* [Task]: Among the entries below, tally each line in which the word "vacancy" is found, then state the tally alone.

Stored items:
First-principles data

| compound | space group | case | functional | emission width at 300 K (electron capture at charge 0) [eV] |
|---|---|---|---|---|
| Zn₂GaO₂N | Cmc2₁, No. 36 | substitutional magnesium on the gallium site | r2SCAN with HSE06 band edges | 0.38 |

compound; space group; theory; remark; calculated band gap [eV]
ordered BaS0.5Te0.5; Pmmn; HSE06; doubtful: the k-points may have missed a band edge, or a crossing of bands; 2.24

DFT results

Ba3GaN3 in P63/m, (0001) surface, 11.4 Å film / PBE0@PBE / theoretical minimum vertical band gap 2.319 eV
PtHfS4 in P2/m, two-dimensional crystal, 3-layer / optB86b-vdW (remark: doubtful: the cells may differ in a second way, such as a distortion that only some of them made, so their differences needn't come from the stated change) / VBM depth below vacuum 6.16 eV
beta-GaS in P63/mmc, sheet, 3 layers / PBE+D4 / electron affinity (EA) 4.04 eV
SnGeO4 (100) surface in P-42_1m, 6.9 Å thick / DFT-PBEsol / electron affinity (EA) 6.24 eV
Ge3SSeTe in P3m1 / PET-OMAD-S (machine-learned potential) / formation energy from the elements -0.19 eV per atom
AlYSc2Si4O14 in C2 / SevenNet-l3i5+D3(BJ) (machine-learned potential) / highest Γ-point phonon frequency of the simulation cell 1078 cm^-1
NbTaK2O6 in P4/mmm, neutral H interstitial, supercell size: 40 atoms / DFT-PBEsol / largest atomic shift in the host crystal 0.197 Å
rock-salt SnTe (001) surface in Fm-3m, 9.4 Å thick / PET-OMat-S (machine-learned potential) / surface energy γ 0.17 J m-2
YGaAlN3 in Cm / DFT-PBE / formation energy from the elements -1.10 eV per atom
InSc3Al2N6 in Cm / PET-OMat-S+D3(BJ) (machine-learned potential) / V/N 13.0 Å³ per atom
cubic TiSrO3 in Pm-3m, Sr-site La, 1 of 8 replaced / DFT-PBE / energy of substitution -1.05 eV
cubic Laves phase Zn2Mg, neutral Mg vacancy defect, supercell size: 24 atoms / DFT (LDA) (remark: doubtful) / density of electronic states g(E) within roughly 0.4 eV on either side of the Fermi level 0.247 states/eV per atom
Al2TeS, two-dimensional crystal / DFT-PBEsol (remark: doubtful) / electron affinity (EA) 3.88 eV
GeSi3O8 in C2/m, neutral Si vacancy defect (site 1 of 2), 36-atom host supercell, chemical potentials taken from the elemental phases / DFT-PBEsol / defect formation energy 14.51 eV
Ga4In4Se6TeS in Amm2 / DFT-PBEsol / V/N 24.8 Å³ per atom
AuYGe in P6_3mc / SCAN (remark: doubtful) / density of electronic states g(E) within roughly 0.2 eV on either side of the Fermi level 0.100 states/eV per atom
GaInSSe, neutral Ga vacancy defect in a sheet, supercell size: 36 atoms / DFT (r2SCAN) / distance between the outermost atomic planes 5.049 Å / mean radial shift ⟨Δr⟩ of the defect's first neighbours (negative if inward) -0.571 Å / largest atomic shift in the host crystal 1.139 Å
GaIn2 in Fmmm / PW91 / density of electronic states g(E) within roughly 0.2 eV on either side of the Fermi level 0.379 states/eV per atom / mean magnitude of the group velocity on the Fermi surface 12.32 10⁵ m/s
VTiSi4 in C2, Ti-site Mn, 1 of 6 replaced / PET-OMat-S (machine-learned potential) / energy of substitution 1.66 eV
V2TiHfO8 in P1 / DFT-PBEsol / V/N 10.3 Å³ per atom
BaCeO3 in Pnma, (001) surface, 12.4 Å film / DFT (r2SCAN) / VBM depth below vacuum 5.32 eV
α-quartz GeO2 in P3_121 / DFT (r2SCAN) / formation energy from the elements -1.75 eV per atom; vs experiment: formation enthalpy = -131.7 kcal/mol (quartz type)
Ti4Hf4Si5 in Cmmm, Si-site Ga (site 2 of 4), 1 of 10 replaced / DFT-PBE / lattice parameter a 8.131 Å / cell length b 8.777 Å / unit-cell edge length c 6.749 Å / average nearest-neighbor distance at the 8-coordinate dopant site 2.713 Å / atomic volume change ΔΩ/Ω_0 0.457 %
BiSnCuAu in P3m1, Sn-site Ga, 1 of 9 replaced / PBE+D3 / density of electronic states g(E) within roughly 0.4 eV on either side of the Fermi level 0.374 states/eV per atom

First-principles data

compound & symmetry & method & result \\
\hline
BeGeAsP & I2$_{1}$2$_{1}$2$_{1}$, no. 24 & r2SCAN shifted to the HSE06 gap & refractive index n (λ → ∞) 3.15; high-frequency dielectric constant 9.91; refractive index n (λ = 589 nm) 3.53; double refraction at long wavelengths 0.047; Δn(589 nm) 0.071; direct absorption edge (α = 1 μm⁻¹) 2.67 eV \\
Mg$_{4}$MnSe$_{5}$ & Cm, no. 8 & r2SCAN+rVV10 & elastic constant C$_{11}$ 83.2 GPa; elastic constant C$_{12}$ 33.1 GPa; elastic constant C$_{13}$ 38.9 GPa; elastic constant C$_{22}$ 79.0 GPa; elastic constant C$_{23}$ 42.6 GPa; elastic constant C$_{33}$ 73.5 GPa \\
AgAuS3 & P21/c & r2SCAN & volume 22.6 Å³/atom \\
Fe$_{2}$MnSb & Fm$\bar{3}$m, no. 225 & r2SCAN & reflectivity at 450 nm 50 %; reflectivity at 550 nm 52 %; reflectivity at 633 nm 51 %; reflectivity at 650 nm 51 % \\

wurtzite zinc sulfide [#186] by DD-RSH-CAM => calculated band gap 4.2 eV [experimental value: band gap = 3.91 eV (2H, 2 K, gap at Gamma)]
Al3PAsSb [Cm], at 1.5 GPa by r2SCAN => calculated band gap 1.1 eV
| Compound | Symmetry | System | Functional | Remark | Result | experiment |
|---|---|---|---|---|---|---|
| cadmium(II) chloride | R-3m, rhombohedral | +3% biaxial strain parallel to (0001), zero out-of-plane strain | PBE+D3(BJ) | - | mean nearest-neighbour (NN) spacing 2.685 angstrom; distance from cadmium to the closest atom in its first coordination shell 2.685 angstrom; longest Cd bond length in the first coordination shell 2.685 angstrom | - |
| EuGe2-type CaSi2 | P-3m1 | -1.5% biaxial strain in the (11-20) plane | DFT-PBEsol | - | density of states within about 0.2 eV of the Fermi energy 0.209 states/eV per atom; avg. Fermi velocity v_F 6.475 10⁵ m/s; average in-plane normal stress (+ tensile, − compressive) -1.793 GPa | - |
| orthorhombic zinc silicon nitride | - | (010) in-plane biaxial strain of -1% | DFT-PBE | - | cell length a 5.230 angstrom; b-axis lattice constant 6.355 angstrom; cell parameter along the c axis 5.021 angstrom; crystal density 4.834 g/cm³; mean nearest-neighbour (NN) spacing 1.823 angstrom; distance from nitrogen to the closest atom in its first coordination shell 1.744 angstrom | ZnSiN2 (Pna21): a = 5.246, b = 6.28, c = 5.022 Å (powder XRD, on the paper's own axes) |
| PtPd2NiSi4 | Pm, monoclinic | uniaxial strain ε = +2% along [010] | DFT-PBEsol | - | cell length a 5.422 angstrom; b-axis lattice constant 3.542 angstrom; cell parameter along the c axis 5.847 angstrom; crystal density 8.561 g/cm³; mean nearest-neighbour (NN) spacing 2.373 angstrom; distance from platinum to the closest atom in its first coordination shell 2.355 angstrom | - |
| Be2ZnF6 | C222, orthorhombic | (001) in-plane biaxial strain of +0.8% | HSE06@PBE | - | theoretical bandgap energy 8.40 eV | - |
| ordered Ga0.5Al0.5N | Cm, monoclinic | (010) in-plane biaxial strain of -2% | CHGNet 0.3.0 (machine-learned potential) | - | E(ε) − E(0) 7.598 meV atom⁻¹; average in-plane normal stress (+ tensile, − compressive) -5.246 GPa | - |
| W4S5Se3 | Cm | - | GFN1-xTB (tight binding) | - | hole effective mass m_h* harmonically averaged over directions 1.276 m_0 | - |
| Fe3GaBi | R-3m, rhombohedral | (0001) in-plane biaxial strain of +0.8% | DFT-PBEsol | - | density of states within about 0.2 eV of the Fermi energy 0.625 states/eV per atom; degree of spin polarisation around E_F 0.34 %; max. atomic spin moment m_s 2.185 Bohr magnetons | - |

==

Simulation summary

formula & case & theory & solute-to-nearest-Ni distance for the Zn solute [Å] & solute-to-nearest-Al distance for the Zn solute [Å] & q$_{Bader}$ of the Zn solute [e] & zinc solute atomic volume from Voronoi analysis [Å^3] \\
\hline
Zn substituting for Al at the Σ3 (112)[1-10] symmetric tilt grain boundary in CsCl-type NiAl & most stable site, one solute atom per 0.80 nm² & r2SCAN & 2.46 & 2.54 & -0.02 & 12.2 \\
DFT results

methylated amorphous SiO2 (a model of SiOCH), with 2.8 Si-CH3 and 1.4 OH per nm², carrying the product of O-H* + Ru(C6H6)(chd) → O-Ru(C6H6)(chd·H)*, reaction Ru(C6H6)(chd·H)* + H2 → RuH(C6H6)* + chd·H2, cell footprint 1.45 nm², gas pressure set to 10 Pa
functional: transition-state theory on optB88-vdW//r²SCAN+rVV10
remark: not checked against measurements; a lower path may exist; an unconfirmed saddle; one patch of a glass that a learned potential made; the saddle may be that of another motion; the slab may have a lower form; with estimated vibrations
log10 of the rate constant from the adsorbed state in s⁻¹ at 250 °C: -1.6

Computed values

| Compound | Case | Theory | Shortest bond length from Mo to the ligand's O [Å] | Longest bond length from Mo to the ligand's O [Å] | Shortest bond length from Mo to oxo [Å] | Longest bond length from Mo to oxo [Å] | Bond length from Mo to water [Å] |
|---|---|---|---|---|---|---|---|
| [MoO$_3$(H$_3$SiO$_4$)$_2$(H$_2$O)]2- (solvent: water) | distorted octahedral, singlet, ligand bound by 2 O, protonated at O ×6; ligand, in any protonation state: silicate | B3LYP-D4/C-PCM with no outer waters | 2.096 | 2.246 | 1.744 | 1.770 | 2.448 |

* [Output of the exercise]: 3